That all depends on you, really. If you are not particularly fond of cow milk, goat milk might really hit the spot. However, if you are a cow milk connoisseur, (we have a couple of those around here), goat milk might take a little getting used to. (Note: if you are milking during breeding season, your milk will tend to taste a bit “bucky.” Translation – it tastes a little like the big, smelly, disgusting Billy that has been courting your Nanny.) However, under normal conditions, (and if you keep the buck well away from the milking ladies), if you milk into a stainless steel bowl and immediately strain and cool your milk, it should taste really nice.

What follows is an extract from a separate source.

Simulation summary

Task: estimate the DFT (r2SCAN) result for MgSSe4Zn4 (space group R3m) (-1.5% (10-10) biaxial strain).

Goat’s milk isn’t only good for drinking (or adding to your hot tea, like some British folks around here do). There are several other ways to enjoy it.
We have made our own yogurt using a heating pad and a quart-sized canning jar. Simply add a tablespoon of regular yogurt to your uncooled, fresh goat’s milk. Place it into a box or bowl with a heating pad on low heat surrounding the jar. Leave it for 24 hours and then cool it in the fridge. It isn’t always as thick as store-bought yogurt, but it has all of the probiotic and wholesome goodness of raw goat’s milk. (We like ours plain, but I have read that you can add flavoured jello to the mixture before it sets to make whatever flavor you like best.)
Fresh ice cream is always a hit around here. I add a bit of sugar and some peppermint oil with a few ground up chocolate chips and a tsp of vanilla to the goat’s milk before I put it in the freezer in a quart-sized jar. (Be careful not to break the jar with opposing temperatures and don’t use that jar for canning in high heats in the future. It’s best to have designated “milk jars.”) As the milk is freezing, shake the jar every couple of hours. It makes a delicious soft-serve consistency. (It may eventually harden, but we always eat it up before that state!)
Lastly, you can make the very popular goat cheese with fresh milk. We haven’t had as much success with this project, but I know it can be done. (Our attempts at making cheese have laughingly become known as our “squeaky cheese” endeavor. It literally squeaked when we ate it! If you can tell me what I did wrong, PLEASE leave me a comment!)
Oh, one more idea. I was given a lovely gift once of “goat milk lotion.” I have no idea how to make beauty products out of goat milk, but it obviously can be done.